The number of infringement cases against Iceland has gone up 30% to 39 since six months ago. In the same period, the number of cases at reasoned opinion stage has more than doubled. 21 of Iceland's cases (54%) are due to non-conformity or incorrect application (i.e. cases based on problems other than non-transposition of directives).

Out of these, 15 cases (71%) relate to delays in incorporating regulations into its internal legal order. Only one of the 39 cases is based on a complaint. On 30 April, Iceland had no cases pending against it with the EFTA Court.

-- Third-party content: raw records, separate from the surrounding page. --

DFT results

r²SCAN gives Hf4V2Ga3C3 in C2/c, monoclinic a resistivity–mean free path product along the worst axis of 49.2 ×10⁻¹⁶ Ω m².
r²SCAN gives CaRhGa5 in P4/mmm, tetragonal a R(450 nm) of 61 %, a R(550 nm) of 64 %, a R(633 nm) of 67 % and a R(650 nm) of 67 %.
r²SCAN predicts that Ba8PdPt4 in Cm has a Fermi-level density of states of 0.52 per eV per atom.
r²SCAN gives Zr4CuAg in P4/mmm a ħω_p (intraband, unscreened) of 3.26 eV, a minimum principal-axis bare plasma energy ħω_p,min of 2.89 eV, a ħω of the lowest plasmon of 13.18 eV, a solar absorptivity of the opaque material of 40 %, a visible light transmittance of a 10 nm film of 18 % and a hyperbolic window width of 0.00 eV.
r²SCAN gives Pd5Se8 in F-43m a plasma frequency of 1.51 eV, a root-mean-square Fermi velocity of 2.45 ×10⁵ m/s and a ρλ of 63.6 ×10⁻¹⁶ Ω m².
r²SCAN gives ZnRu2O6 in P42/mnm, tetragonal a formation enthalpy of -1.19 eV atom⁻¹.
r²SCAN gives Pd2AuGa4 in C2/m, monoclinic a N(EF) including spin-orbit coupling of 0.32 per eV per atom.
r²SCAN gives Ni2RhBi4 in C2/m a Fermi-level density of states of 0.50 per eV per atom.
r2SCAN+rVV10 gives InSb in P42/mnm, tetragonal an energy offset between the first and second valence bands of 0.00 eV.
r²SCAN predicts that Sn2IF3 in Cmcm has a conduction-band density-of-states effective mass of 0.91 m₀, an effective DOS Nc (T = 300 K) of 2.2e+19 cm^-3, an energy offset of the second conduction band from the first of 0.09 eV, a hole effective mass of 0.79 m₀, a hole density-of-states effective mass of 0.80 m₀ and an effective density of states in the valence band at 300 K of 1.8e+19 cm^-3.
r²SCAN gives Ca8Pd5Pt in I-4, tetragonal a Ca 3d partial density of states at the Fermi level per eV per Ca atom of 0.25, a Pd 4d partial density of states at the Fermi level per eV per Pd atom of 0.051 and a Pt 5d partial density of states at the Fermi level per eV per Pt atom of 0.070.
r²SCAN gives YMg2Ni2 in I4/mmm, tetragonal a shortest Ni–Ni distance of 2.24 Å, a first-neighbor distance r(Mg–Ni) of 2.64 Å and a first-neighbor distance r(Y–Ni) of 3.04 Å.
r2SCAN+U gives NaIn2UI6 in R3, rhombohedral a width of the fully spin-polarized energy window below the VBM of 0.71 eV and a fully spin-polarised energy range at the bottom of the conduction band of 0.37 eV.
r²SCAN predicts that Cu7Au3Al4 in C2/m, monoclinic has an average QTAIM atomic volume of Cu of 13.7 Å³, an average QTAIM atomic volume of Au of 22.3 Å³ and an average QTAIM atomic volume of Al of 7.6 Å³.
r²SCAN predicts that La3Pd8Zn3 in C2/m, monoclinic has a L* of 76, a CIELAB red-green coordinate a* of 1, a color parameter b* of 1 and a chroma C* of 2.
HSE predicts that KNa3U2Se6 in C2/m, monoclinic has a theoretical bandgap energy of 2.42 eV.
r²SCAN predicts that NbMnB3 in Cmcm has a shortest B–B distance of 1.78 Å, a first-neighbor distance r(Mn–B) of 2.15 Å and a first-neighbor distance r(Nb–B) of 2.39 Å.
r2SCAN+rVV10 shifted to the HSE06 gap gives C13H14BrNO3 in C2, monoclinic an optical absorption edge at 1 μm⁻¹ (direct transitions only) of 5.36 eV, a theoretical absorption threshold measured from the band-gap energy of 0.03 eV, an optical absorption edge at 10 μm⁻¹ (direct transitions only) of 5.70 eV, an α at 589 nm (direct transitions only) of 0.00 per μm and a theoretical maximum power conversion efficiency of a 0.5 μm thick solar cell from direct absorption of 0.0 %.
r²SCAN gives Zr3Ir2PdZn3 in P-62m, hexagonal a first-neighbor distance r(Pd–Zn) of 2.56 Å, a first-neighbor distance r(Ir–Zn) of 2.68 Å and a first-neighbor distance r(Zr–Ir) of 2.77 Å.
r²SCAN gives Mo2P3 in C2/m a shortest P–P distance of 2.22 Å and a first-neighbor distance r(Mo–P) of 2.41 Å.
r²SCAN predicts that BaPdAg2 in Cmcm, orthorhombic has an average QTAIM atomic volume of Ba of 27.8 Å³, an average QTAIM atomic volume of Pd of 21.9 Å³ and an average QTAIM atomic volume of Ag of 24.9 Å³.
r²SCAN gives Nb7Co6 in R-3m a volumetric mass density of 8.92 g/cm^3.
r²SCAN gives Zr3Pd2N in Cmmm, orthorhombic a resistivity–mean free path product along the worst axis of 19.8 ×10⁻¹⁶ Ω m².
r²SCAN gives K2PbP4O12 in I-4, tetragonal a K/μ of 1.41, a speed of longitudinal sound waves of 3.99 km/s, a transverse sound velocity of 2.41 km/s, a mean sound velocity vm of 2.66 km/s, a Debye temperature of 322 K and a κL,min of 0.81 W m⁻¹ K⁻¹.
GW (G0W0@r2SCAN) gives SrTa4O11 in P6322 a theoretical bandgap energy of 5.42 eV.
r²SCAN gives GdRuGa3 in Pm-3m, cubic an average QTAIM atomic volume of Gd of 16.7 Å³, an average QTAIM atomic volume of Ru of 19.8 Å³ and an average QTAIM atomic volume of Ga of 17.2 Å³.
r²SCAN predicts that La2MnIr3Sb4 in P-4m2, tetragonal has a m(Mn) of 3.94 Bohr magnetons.
r2SCAN+rVV10 gives La3RuTe2 in I4/mmm a wavelength at the reflectance minimum of 740 nm and a reflectivity at the dip wavelength of 24 %.
r2SCAN+rVV10 gives Tl3PaPu2Te6 in C2/m, monoclinic a Tl 6s partial density of states at the Fermi level per eV per Tl atom of 0.002, a Tl 6p partial density of states at the Fermi level per eV per Tl atom of 0.015, a Pa 6d partial density of states at the Fermi level per eV per Pa atom of 0.051, a Pa 5f partial density of states at the Fermi level per eV per Pa atom of 0.41, a Pu 6d partial density of states at the Fermi level per eV per Pu atom of 0.059 and a Pu 5f partial density of states at the Fermi level per eV per Pu atom of 4.18.
r²SCAN gives Y2TaNi9 in P4/mmm, tetragonal an average Y Bader charge of 1.50 e, an average Ta Bader charge of 1.32 e and an average Ni Bader charge of -0.48 e.
r2SCAN+rVV10 gives C10H8Br2CdCl2N2 in P21/c, monoclinic an EFG tensor eigenvalue Vzz for N of -7.09 ×10²¹ V/m², an EFG asymmetry (N) of 0.22, an abs(CQ) for N of 3.51 MHz, a highest N NQR frequency of 2.82 MHz, an EFG tensor eigenvalue Vzz for Cd of -6.73 ×10²¹ V/m² and an EFG asymmetry (Cd) of 0.15.
r2SCAN+rVV10 gives C6H8O6U in P-1 a 44 component of the elastic stiffness tensor in Voigt notation of 11.5 GPa, a 55 component of the elastic stiffness tensor in Voigt notation of 5.5 GPa, a 66 component of the elastic stiffness tensor in Voigt notation of 31.9 GPa, a 14 component of the elastic stiffness tensor in Voigt notation of 2.5 GPa, a 15 component of the elastic stiffness tensor in Voigt notation of 0.1 GPa and a 16 component of the elastic stiffness tensor in Voigt notation of 18.5 GPa.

Liechtenstein has the same transposition deficit now compared to six months ago, 2.1%, while it has added two directives to its backlog of outstanding directives. Hence, Liechtenstein is still significantly above the 1.5% interim ceiling; in fact, only at two occasions has Liechtenstein been below 1.5%: in May and November 2003. Liechtenstein now ranks 22nd out of the 28 EEA States (up from 23rd). Liechtenstein's average transposition delay has deteriorated from 8.31 months to 9.10 months. Out of the 10 directives overdue by one to two years, five concern the Electronic Communication Regulatory Package, which has not been implemented by Liechtenstein. These five cases have prompted infringement actions with the EFTA Court[3].

The number of infringement cases against Liechtenstein has gone down 6% to 33 since six months ago. The 33 cases is made up of 23 transposition-related cases (70%) and 10 cases due to non-conformity or incorrect application. Two of the latter cases are based on complaints.


Compared to six months ago, Norway has improved its transposition deficit, which is now 0.6% (down from 0.8%), by reducing its backlog of outstanding directives with four. Norway has succeeded in staying below the 1.5% interim ceiling for the last four consecutive years. Out of the 28 EEA States, Norway now takes 2nd place (up from 4th place six months ago). Norway's average transposition delay has improved to 6.43 months from 7.61 months. No directives are delayed more than a year.

The number of infringement cases against Norway has gone down 22% to 39 since six months ago. This decrease is mainly due to the fact that Norway has managed to close all of the nine non-transposition cases which were open against it at the time of the last Scoreboard, so that all Norway's cases are now due to non-conformity or incorrect application. Out of the infringement cases against Norway, 30 (77%) are based on complaints from undertakings or citizens.

On 30 April 2006, there were two cases pending against Norway with the EFTA Court.

[1] The figures in the Scoreboard reflect the situation as of  31 May 2006.

[2] Commission Directive 2000/33/EC of 25 April 2000 adapting to technical progress for the 27th time Council Directive 67/548/EEC on the approximation of laws, regulations and administrative provisions relating to the classification, packaging and labelling of dangerous substances.

[3] The EFTA Court ruled on this matter on 29 June (joined cases E-5/6/7/8/9/05) and found that Liechtenstein had failed to fulfil its obligations under the electronic communication regulatory package and Article 7 of the EEA Agreement, as the package had not been fully implemented in national law.